A balanced equation has the same number of atoms of each element on both sides. Example (combustion of methane):

\[ \ce{CH4(g) + 2O2(g) -> CO2(g) + 2H2O(g)} \]

Key points:

  • Reactants → Products (CH₄ and O₂ are reactants; CO₂ and H₂O are products).
  • Stoichiometric coefficients (numbers in front) show mole ratios: 1 mol CH₄ reacts with 2 mol O₂ to give 1 mol CO₂ and 2 mol H₂O.
  • Relationships:
    • Moles ⇄ Mass ⇄ Number of molecules
    • Volume ⇄ Moles (using density if needed)

🧪 Finding Empirical & Molecular Formulas

Empirical formula (simplest whole-number ratio of atoms):

  1. Find moles of each element.
  2. Divide by the smallest mole value.
  3. Convert ratios to whole numbers (multiply if needed).
  4. Write the formula (e.g., CH₂Cl).

Molecular formula (actual atom count):

  1. Calculate empirical formula mass.
  2. Divide molar mass by empirical mass: \( n = \frac{\text{Molar mass}}{\text{Empirical mass}} \).
  3. Multiply empirical formula by \( n \) (e.g., CH₂Cl × 2 = C₂H₄Cl₂).

⚠️ Limiting Reagent

The reactant that gets used up first and stops the reaction. It determines how much product forms. Always identify it when reactant amounts aren’t balanced!

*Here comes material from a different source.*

First-principles data

DFT-LDA run on B3 LiCl, neutral Cl vacancy, 54-atom cell, Cl-rich (remark: doubtful: it includes the strain energy of another functional's geometry) finished: defect formation enthalpy ΔHf = 5.01 eV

Example: If 50.0 kg N₂ and 10.0 kg H₂ make NH₃:

  • N₂ moles = \( 17.86 \times 10^2 \) mol
  • H₂ moles = \( 4.96 \times 10^3 \) mol
  • H₂ is limiting (needed: \( 5.36 \times 10^3 \) mol; available: \( 4.96 \times 10^3 \) mol).

🧪 Reactions in Solutions

Concentration units:

  1. Mass Percent (w/w%): \[ \text{Mass %} = \frac{\text{Mass of solute}}{\text{Mass of solution}} \times 100 \] Example: 2 g A + 18 g water → Mass% of A = \( \frac{2}{20} \times 100 = 10\% \).
  2. Mole Fraction (x): \[ x_{\text{A}} = \frac{n_{\text{A}}}{n_{\text{A}} + n_{\text{B}}}, \quad x_{\text{B}} = \frac{n_{\text{B}}}{n_{\text{A}} + n_{\text{B}}} \] (n = moles of component)
  3. Molarity (M): \[ M = \frac{\text{Moles of solute}}{\text{Volume (L) of solution}} \] Example: 4 g NaOH in 250 mL solution → Molarity = \( \frac{4/40}{0.250} = 0.4 \) M.
    Tip: Use \( M_1V_1 = M_2V_2 \) for dilution!
  4. Molality (m): \[ m = \frac{\text{Moles of solute}}{\text{Mass (kg) of solvent}} \] Example: 3 M NaCl (density = 1.25 g/mL) → Molality = \( \frac{3}{1.0745} = 2.79 \) m.
    Note: Molality doesn’t change with temperature! 🌡️

📚 Important Concepts for NEET

  1. Limiting Reagent Calculations (e.g., identifying it and finding product yield).
  2. Molarity vs. Molality (definitions, units, temperature dependence).
  3. Stoichiometric Conversions (mass → moles → molecules using balanced equations).
  4. Empirical & Molecular Formulas (from % composition or combustion data).
  5. Concentration Units (mass%, mole fraction, dilution problems).

💡 Solved Problems

Problem 1: Calculate water produced by combusting 16 g methane.
Solution: \[ \ce{CH4 + 2O2 -> CO2 + 2H2O} \] 16 g CH₄ = 1 mol → Gives 2 mol H₂O = 36 g water. 💧

Problem 2: Moles of methane to produce 22 g CO₂.
Solution: 44 g CO₂ requires 16 g CH₄ → 22 g CO₂ requires \( \frac{22}{44} \times 1 \) mol CH₄ = 0.5 mol.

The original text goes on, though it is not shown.